How do you find the horizontal asymptote of f(x)= sqrt(36x^2+7)/9x+4?

Answer 1

Make x very large and see what the function becomes. For example, 9x +4 just becomes 9x.

Answer 2

My solution manual says for x>0, \[x ^{-1}\]= \[\left| x ^{-1} \right|\] = \[\sqrt{x^{-1}}\], and I have no clue why and how it equals that..

Answer 3

oops i meant \[\sqrt{x^{-2}}\]

Answer 4

Yes, in general, sqrtx^2n) = x^n, as taking square root cuts exponent in half.

So when x gets very large 36x^2 + 7 becomes nearly 36x^2.

Now we have sqrt(36 x^2) / 9 x for large x,

which becomes 6 x / 9 x after taking the square root

or f(x) goes toward 6/9 = 2/3, which is the answer.

Answer 5

But why/how can you say that 36x^2 + 7 becomes nearly 36x^2? Do you assume that or do you get that from some specific part of the problem?

Answer 6

f(x)= sqrt(36x^2+7)/9x+4

I presume you mean f(x)= sqrt(36x^2+7)/(9x+4) -- That is NOT what you wrote.

Anyway, what is the horizontal asymptote of this? \(g(x) = \dfrac{6x+5}{9x+4}\)

Answer 7

Tk, I don't understand what you mean, that IS what I wrote at the top. Also, the answer in the solution manual is 2/3 and -2/3.

Answer 8

1) You should be learning, not arguing. That is NOT what you wrote at the top. Please remember your Order of Operations and use parentheses to clarify intent.

1/9x+4 = \(\dfrac{1}{9x} + 4\) or, there is an argument that it is \(\dfrac{1}{9}x + 4\)

1/(9x+4) = \(\dfrac{1}{9x+4}\) The parentheses are NOT optional if this is what you mean.

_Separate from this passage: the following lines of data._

First-principles data

YSc2In2N5 (C2/m), (100) surface, 18.7 Å film
functional: HSEsol
E_vac − E_VBM: 5.24 eV

clinoenstatite-type magnesium metagermanate(001), 5.1 Å thick
functional: PBE+D3(BJ)
E_vac − E_VBM: 6.43 eV

Al2InSb3(11-20) (P3m1), 9.0 Å thick
functional: PBEsol+D3
E_vac − E_VBM: 4.70 eV

MoWTe4, sheet
functional: DFT-PBEsol
E_vac − E_VBM: 4.82 eV

TaLaN2O(110) (Fmmm), 5.6 Å thick
functional: DFT-PBEsol
E_vac − E_VBM: 4.11 eV

InAlSeTe (P3m1), sheet, 3 layers
functional: PBE0@PBE
remark: doubtful
E_vac − E_VBM: 6.17 eV

CuPt-ordered InGaP2 (R3m), (11-20) surface, 4.0 Å film
functional: DFT (r2SCAN)
E_vac − E_VBM: 5.75 eV

sphalerite zinc telluride(110), 8.6 Å thick
functional: DFT-PBE
E_vac − E_VBM: 5.14 eV
experiment: ionisation energy = 5.76 eV ((110) face)

LiGaS2 (I-42d), (110) surface, 4.0 Å film
functional: HSE06@PBE
E_vac − E_VBM: 7.14 eV

zinc-blende cadmium selenide(110), 8.6 Å thick
functional: DFT (LDA)
E_vac − E_VBM: 5.90 eV
experiment: CdSe (wurtzite, P63mc): ionisation energy = 6.62 eV ((110) face, photothreshold)

SiGe(0001) (P-6m2), H-terminated 19.4 Å slab
functional: DFT-PBE
E_vac − E_VBM: 4.26 eV

zinc-blende AlAs (F-43m), (110) surface, 6.0 Å film
functional: PBE+D3
E_vac − E_VBM: 5.23 eV
experiment: AlAs (F-43m): ionisation energy = 6 eV

galena (lead(II) sulfide), (110) face, 18.8 Å thick
functional: hybrid DFT (HSE06)
E_vac − E_VBM: 4.48 eV
experiment: PbS (Fm-3m): ionisation energy = 5 eV (photoemission threshold)

BiInS3 (P21/m), (010) surface, 5.8 Å film
functional: optB88-vdW
E_vac − E_VBM: 5.48 eV

CuPt-ordered Ga2AsSb(11-20) (R3m), 6.3 Å thick
functional: DFT-PBE
E_vac − E_VBM: 4.72 eV

SnGeSe2 (Pmc21), sheet, 1-layer slab
functional: DFT (LDA)
remark: doubtful
E_vac − E_VBM: 4.97 eV

magnesium titanate (MgTiO3), (0001) film, thickness t ≈ 9 Å
functional: hybrid DFT (HSE06)
E_vac − E_VBM: 5.16 eV

tantala (Ta2O5) (Cmmm), (010) face, 6.5 Å thick
functional: DFT (r2SCAN)
E_vac − E_VBM: 5.88 eV

GeBiSbTe4, neutral tellurium vacancy defect (next to 3 Ge) in a sheet, 28-atom supercell
functional: DFT-PBEsol
remark: doubtful
E_vac − E_VBM: 4.58 eV

HfTiO4 (P21), (001) surface, 10.2 Å film
functional: LDA+U
E_vac − E_VBM: 4.38 eV

bismuth antimonide (BiSb) (R3m), (11-20) face, 6.6 Å thick
functional: DFT-PBEsol
E_vac − E_VBM: 4.37 eV

Sb3GaSe4Te2 (Cm), sheet, 1 layer
functional: r2SCAN+D3(BJ)
remark: doubtful
E_vac − E_VBM: 4.97 eV

In5P3Sb2 (R3m), (11-20) surface, 4.3 Å film
functional: DFT (r2SCAN)
E_vac − E_VBM: 5.34 eV

boron nitride (BN) (P-6m2), sheet, 2-layer stack
functional: rev-vdW-DF2
remark: doubtful
E_vac − E_VBM: 6.04 eV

2) You didn't answer my question.

Answer 9

@cassieWOAH Soluton manual is right, I forgot to check for large negative x values, which gives an asymptote at -2/3 (substitute large -x into equation).

Answer 10

If you answer my questions, we discover the meanings hidden in the problem statements.